As you can see, the Luxmark result is more or less the same as the 470, which is no big deal. However, the 2x 7950 total power consumption is just about 220W (110W per card) during the stress test.
I know TDP 120W doesn't mean the card will really draw 120W during the benchmark, however, I really want to know how much power the 470 actually draws during the Luxmark test (or stress test). If it still draw something like >100W, then there is almost no performance and power efficiency improvement from the 7950 to RX470 (in MacOS, at the moment). If it's actual power draw is <90W, then I will say the upgrade may be still worth. At least I will get more VRAM, and difference in power consumption is observable.
Of course, it may still hardly consider as an upgrade, but more like side stepping.
Let me know which app that one is to measure the power draw and I'll run with Luxmark.
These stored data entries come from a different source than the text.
Computed values

## ScYCl3 [No. 12]
the learned potential PET-MAD results
height above the crystal of the lowest other structure found, in a learned potential at its own relaxed structures: 86 meV per atom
DFT results

Compound & Symmetry & Case & Theory & Remark & Result & experiment \\
\hline
VNbFe4 & F-43m & - & PBEsol+SOC & doubtful & DOS within ~0.2 eV of E$_F$ 1.394 states/eV per atom; largest single-site spin moment (m$_{max}$) 1.615 Bohr magnetons; magnitude of the largest atomic orbital magnetic moment 0.073 Bohr magnetons & - \\
cubic BCeIr$_3$ & Pm$\bar{3}$m & -2.4% biaxial strain parallel to (001), zero out-of-plane strain & PBEsol & doubtful & DOS within ~0.2 eV of E$_F$ 1.559 states/eV per atom & - \\
tetragonal NbRu$_2$V$_3$ & P4/mmm & constrained to the V$_3$NbFe$_2$ lattice & r2SCAN & - & DOS within ~0.2 eV of E$_F$ 1.035 states/eV per atom & - \\
Ag5Au2 & C2/m & - & PBEsol & - & theoretical E$_g$ 0.0 eV & - \\
orthorhombic CdPb$_3$Se$_4$ & Amm2 & under an applied pressure of 2 GPa & GW (G0W0@HSE06) & doubtful & absorption index k at 589 nm 0.872 & - \\
tetragonal Si$_2$WZr$_2$ & P4/mbm & - & LDA & - & DOS within ~0.2 eV of E$_F$ 0.350 states/eV per atom & - \\
orthorhombic O$_2$S & Aea2 & - & MACE-MPA-0+D3(BJ) (machine-learned potential) & - & mean atomic volume 19 Å^3/atom & volume = 18.45 Å³/atom (143 K, diffraction) \\
rhombohedral AgInSe$_2$ & R$\bar{3}$m & shear strain of +2.4% between the [0001] and [11$\bar{2}$0] directions & LDA & - & DOS within ~0.2 eV of E$_F$ 0.285 states/eV per atom; Fermi velocity averaged over the Fermi surface 3.939 10⁵ m/s & - \\
hexagonal GeMn$_2$ & P6$_3$/mmc & ferromagnetically ordered & HSE06 & - & theoretical E$_g$ 0.0 eV & - \\
orthorhombic F$_6$NPdS$_2$ & Cmmm & - & r²SCAN+D3(BJ) & doubtful & E$_f$ -0.9 eV/atom & - \\
tetragonal Fe$_4$Ge & I4/m & parallel spin alignment & HSE06 & - & theoretical E$_g$ 0.0 eV & - \\
tetragonal CaMgSi$_2$Zn & I$\bar{4}$m2 & - & HISS & - & bulk modulus K 66 GPa & - \\
Sn6SSeTe4 & Cm, no. 8 & on the lattice of Pb6SSeTe4 & evGW0@PBEsol & - & theoretical E$_g$ 0.3 eV & - \\
rhombohedral CdGa$_4$P$_4$Se & R3m & - & PBEsol & - & direction-averaged hole mass m$_h$ (harmonic mean) 0.225 m_e & - \\
tetragonal Sb$_5$ScY$_4$ & I4/m & - & MACE-MPA-0 (machine-learned potential) & - & bulk modulus K 59 GPa & - \\
monoclinic C$_4$Nb$_2$Ti$_3$ & C2/m & - & PBEsol+DMFT & - & largest local d moment surviving at long times in the paramagnet 0.092 Bohr magnetons; largest instantaneous d-shell moment m$_{inst}$ 1.671 Bohr magnetons; QP mass enhancement 1.080 & - \\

The 470 is installed in slot 2. See if you can work out the power draw while Luxmark Hotel was rendering. It looks like just under 10 A from the slot and 6 pin cable, so less than 120W.
BTW, even when the system fans hit 1600RPM the GPU is barely audible under this heavy Luxmark render.
Sure. Obviously the card is installed in slot 2. So,
Slot 2, 12.11V x 4.38A = 53W
PCIe Boost A, 12.12V x 5.36A = 65W
Therefore, the card actually drawing 53+65W = 118W.